→ Exercise goal
When you transcribe the records that follow, reproduce each line exactly as given.

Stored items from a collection
· · · · ·
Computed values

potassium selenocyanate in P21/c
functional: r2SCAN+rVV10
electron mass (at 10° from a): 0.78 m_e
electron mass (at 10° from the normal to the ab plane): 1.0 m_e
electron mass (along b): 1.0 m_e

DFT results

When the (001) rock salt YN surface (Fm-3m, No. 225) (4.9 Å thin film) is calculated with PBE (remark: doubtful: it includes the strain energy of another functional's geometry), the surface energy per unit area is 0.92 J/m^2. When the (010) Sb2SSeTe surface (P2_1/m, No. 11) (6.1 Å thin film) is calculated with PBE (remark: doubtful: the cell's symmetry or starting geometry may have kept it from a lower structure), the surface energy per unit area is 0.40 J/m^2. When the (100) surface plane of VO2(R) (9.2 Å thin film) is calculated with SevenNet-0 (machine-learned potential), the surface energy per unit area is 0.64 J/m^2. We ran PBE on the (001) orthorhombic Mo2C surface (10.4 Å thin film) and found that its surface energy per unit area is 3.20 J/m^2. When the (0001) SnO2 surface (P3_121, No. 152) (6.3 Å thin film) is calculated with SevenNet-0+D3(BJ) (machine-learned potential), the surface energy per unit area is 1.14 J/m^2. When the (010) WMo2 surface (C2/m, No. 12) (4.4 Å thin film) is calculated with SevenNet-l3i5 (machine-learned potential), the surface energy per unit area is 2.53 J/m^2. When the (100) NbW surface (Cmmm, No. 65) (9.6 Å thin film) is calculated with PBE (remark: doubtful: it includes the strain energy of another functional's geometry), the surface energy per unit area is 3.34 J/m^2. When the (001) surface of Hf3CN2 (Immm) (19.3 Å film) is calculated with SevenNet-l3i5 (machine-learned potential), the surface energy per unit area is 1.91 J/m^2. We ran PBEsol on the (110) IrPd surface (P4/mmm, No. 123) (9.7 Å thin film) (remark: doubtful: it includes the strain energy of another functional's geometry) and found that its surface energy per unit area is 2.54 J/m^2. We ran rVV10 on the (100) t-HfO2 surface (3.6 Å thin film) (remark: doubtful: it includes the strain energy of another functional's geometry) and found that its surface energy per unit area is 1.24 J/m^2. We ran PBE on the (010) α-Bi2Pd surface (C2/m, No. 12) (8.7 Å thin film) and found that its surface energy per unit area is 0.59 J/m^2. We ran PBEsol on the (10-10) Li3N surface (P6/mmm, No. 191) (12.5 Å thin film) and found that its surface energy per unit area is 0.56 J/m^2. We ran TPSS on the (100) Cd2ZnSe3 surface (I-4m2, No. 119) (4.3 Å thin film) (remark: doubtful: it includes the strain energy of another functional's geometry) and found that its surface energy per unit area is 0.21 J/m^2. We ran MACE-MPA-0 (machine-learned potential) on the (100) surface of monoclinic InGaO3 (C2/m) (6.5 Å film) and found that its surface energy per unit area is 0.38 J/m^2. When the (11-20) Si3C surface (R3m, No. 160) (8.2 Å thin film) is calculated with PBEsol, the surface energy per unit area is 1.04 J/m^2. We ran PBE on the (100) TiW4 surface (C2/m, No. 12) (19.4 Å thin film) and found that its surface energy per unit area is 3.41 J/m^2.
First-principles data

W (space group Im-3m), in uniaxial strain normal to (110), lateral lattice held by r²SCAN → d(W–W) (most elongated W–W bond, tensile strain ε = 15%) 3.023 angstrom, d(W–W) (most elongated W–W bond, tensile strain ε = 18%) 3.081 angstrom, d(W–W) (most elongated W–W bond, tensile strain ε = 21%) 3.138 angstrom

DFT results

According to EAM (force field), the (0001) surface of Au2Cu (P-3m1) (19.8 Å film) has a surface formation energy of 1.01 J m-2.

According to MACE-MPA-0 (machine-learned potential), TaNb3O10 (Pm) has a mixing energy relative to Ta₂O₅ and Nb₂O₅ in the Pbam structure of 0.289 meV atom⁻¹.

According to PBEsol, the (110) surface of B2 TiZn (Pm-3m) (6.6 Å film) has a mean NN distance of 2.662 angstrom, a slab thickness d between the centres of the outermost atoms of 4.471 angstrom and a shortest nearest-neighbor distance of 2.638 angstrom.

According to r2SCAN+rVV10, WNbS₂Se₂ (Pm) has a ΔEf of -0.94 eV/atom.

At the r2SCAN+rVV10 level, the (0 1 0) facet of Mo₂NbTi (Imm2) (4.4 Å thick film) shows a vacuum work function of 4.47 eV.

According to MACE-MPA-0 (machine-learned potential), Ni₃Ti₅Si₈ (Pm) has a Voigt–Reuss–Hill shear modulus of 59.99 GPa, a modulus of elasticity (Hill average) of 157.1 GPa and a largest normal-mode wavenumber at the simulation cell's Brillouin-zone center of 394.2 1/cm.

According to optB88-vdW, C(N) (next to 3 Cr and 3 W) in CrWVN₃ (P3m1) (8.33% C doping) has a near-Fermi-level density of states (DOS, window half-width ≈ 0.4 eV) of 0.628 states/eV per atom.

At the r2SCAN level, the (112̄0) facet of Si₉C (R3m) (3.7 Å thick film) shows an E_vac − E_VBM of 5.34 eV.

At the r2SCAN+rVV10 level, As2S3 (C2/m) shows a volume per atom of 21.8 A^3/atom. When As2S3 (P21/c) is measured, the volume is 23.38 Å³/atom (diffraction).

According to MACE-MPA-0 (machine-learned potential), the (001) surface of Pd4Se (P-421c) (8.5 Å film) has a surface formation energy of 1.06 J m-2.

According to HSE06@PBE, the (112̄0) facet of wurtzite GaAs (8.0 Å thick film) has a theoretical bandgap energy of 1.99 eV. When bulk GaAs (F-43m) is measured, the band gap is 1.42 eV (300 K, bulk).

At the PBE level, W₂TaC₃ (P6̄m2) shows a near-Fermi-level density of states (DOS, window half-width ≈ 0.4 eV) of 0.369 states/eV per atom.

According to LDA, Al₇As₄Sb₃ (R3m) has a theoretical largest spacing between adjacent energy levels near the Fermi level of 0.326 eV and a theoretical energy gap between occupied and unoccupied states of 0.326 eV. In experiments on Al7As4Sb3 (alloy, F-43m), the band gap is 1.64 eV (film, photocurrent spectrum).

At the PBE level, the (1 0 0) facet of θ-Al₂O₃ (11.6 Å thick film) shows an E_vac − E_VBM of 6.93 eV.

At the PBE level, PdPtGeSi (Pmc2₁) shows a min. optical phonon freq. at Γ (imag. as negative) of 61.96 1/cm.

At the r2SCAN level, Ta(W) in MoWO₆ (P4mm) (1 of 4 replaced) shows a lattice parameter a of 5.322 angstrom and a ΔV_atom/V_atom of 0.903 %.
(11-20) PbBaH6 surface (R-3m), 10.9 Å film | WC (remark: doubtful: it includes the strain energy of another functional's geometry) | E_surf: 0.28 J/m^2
· · · · ·
→ Solution below
Computed values

potassium selenocyanate in P21/c
functional: r2SCAN+rVV10
electron mass (at 10° from a): 0.78 m_e
electron mass (at 10° from the normal to the ab plane): 1.0 m_e
electron mass (along b): 1.0 m_e

DFT results

When the (001) rock salt YN surface (Fm-3m, No. 225) (4.9 Å thin film) is calculated with PBE (remark: doubtful: it includes the strain energy of another functional's geometry), the surface energy per unit area is 0.92 J/m^2. When the (010) Sb2SSeTe surface (P2_1/m, No. 11) (6.1 Å thin film) is calculated with PBE (remark: doubtful: the cell's symmetry or starting geometry may have kept it from a lower structure), the surface energy per unit area is 0.40 J/m^2. When the (100) surface plane of VO2(R) (9.2 Å thin film) is calculated with SevenNet-0 (machine-learned potential), the surface energy per unit area is 0.64 J/m^2. We ran PBE on the (001) orthorhombic Mo2C surface (10.4 Å thin film) and found that its surface energy per unit area is 3.20 J/m^2. When the (0001) SnO2 surface (P3_121, No. 152) (6.3 Å thin film) is calculated with SevenNet-0+D3(BJ) (machine-learned potential), the surface energy per unit area is 1.14 J/m^2. When the (010) WMo2 surface (C2/m, No. 12) (4.4 Å thin film) is calculated with SevenNet-l3i5 (machine-learned potential), the surface energy per unit area is 2.53 J/m^2. When the (100) NbW surface (Cmmm, No. 65) (9.6 Å thin film) is calculated with PBE (remark: doubtful: it includes the strain energy of another functional's geometry), the surface energy per unit area is 3.34 J/m^2. When the (001) surface of Hf3CN2 (Immm) (19.3 Å film) is calculated with SevenNet-l3i5 (machine-learned potential), the surface energy per unit area is 1.91 J/m^2. We ran PBEsol on the (110) IrPd surface (P4/mmm, No. 123) (9.7 Å thin film) (remark: doubtful: it includes the strain energy of another functional's geometry) and found that its surface energy per unit area is 2.54 J/m^2. We ran rVV10 on the (100) t-HfO2 surface (3.6 Å thin film) (remark: doubtful: it includes the strain energy of another functional's geometry) and found that its surface energy per unit area is 1.24 J/m^2. We ran PBE on the (010) α-Bi2Pd surface (C2/m, No. 12) (8.7 Å thin film) and found that its surface energy per unit area is 0.59 J/m^2. We ran PBEsol on the (10-10) Li3N surface (P6/mmm, No. 191) (12.5 Å thin film) and found that its surface energy per unit area is 0.56 J/m^2. We ran TPSS on the (100) Cd2ZnSe3 surface (I-4m2, No. 119) (4.3 Å thin film) (remark: doubtful: it includes the strain energy of another functional's geometry) and found that its surface energy per unit area is 0.21 J/m^2. We ran MACE-MPA-0 (machine-learned potential) on the (100) surface of monoclinic InGaO3 (C2/m) (6.5 Å film) and found that its surface energy per unit area is 0.38 J/m^2. When the (11-20) Si3C surface (R3m, No. 160) (8.2 Å thin film) is calculated with PBEsol, the surface energy per unit area is 1.04 J/m^2. We ran PBE on the (100) TiW4 surface (C2/m, No. 12) (19.4 Å thin film) and found that its surface energy per unit area is 3.41 J/m^2.
First-principles data

W (space group Im-3m), in uniaxial strain normal to (110), lateral lattice held by r²SCAN → d(W–W) (most elongated W–W bond, tensile strain ε = 15%) 3.023 angstrom, d(W–W) (most elongated W–W bond, tensile strain ε = 18%) 3.081 angstrom, d(W–W) (most elongated W–W bond, tensile strain ε = 21%) 3.138 angstrom

DFT results

According to EAM (force field), the (0001) surface of Au2Cu (P-3m1) (19.8 Å film) has a surface formation energy of 1.01 J m-2.

According to MACE-MPA-0 (machine-learned potential), TaNb3O10 (Pm) has a mixing energy relative to Ta₂O₅ and Nb₂O₅ in the Pbam structure of 0.289 meV atom⁻¹.

According to PBEsol, the (110) surface of B2 TiZn (Pm-3m) (6.6 Å film) has a mean NN distance of 2.662 angstrom, a slab thickness d between the centres of the outermost atoms of 4.471 angstrom and a shortest nearest-neighbor distance of 2.638 angstrom.

According to r2SCAN+rVV10, WNbS₂Se₂ (Pm) has a ΔEf of -0.94 eV/atom.

At the r2SCAN+rVV10 level, the (0 1 0) facet of Mo₂NbTi (Imm2) (4.4 Å thick film) shows a vacuum work function of 4.47 eV.

According to MACE-MPA-0 (machine-learned potential), Ni₃Ti₅Si₈ (Pm) has a Voigt–Reuss–Hill shear modulus of 59.99 GPa, a modulus of elasticity (Hill average) of 157.1 GPa and a largest normal-mode wavenumber at the simulation cell's Brillouin-zone center of 394.2 1/cm.

According to optB88-vdW, C(N) (next to 3 Cr and 3 W) in CrWVN₃ (P3m1) (8.33% C doping) has a near-Fermi-level density of states (DOS, window half-width ≈ 0.4 eV) of 0.628 states/eV per atom.

At the r2SCAN level, the (112̄0) facet of Si₉C (R3m) (3.7 Å thick film) shows an E_vac − E_VBM of 5.34 eV.

At the r2SCAN+rVV10 level, As2S3 (C2/m) shows a volume per atom of 21.8 A^3/atom. When As2S3 (P21/c) is measured, the volume is 23.38 Å³/atom (diffraction).

According to MACE-MPA-0 (machine-learned potential), the (001) surface of Pd4Se (P-421c) (8.5 Å film) has a surface formation energy of 1.06 J m-2.

According to HSE06@PBE, the (112̄0) facet of wurtzite GaAs (8.0 Å thick film) has a theoretical bandgap energy of 1.99 eV. When bulk GaAs (F-43m) is measured, the band gap is 1.42 eV (300 K, bulk).

At the PBE level, W₂TaC₃ (P6̄m2) shows a near-Fermi-level density of states (DOS, window half-width ≈ 0.4 eV) of 0.369 states/eV per atom.

According to LDA, Al₇As₄Sb₃ (R3m) has a theoretical largest spacing between adjacent energy levels near the Fermi level of 0.326 eV and a theoretical energy gap between occupied and unoccupied states of 0.326 eV. In experiments on Al7As4Sb3 (alloy, F-43m), the band gap is 1.64 eV (film, photocurrent spectrum).

At the PBE level, the (1 0 0) facet of θ-Al₂O₃ (11.6 Å thick film) shows an E_vac − E_VBM of 6.93 eV.

At the PBE level, PdPtGeSi (Pmc2₁) shows a min. optical phonon freq. at Γ (imag. as negative) of 61.96 1/cm.

At the r2SCAN level, Ta(W) in MoWO₆ (P4mm) (1 of 4 replaced) shows a lattice parameter a of 5.322 angstrom and a ΔV_atom/V_atom of 0.903 %.
(11-20) PbBaH6 surface (R-3m), 10.9 Å film | WC (remark: doubtful: it includes the strain energy of another functional's geometry) | E_surf: 0.28 J/m^2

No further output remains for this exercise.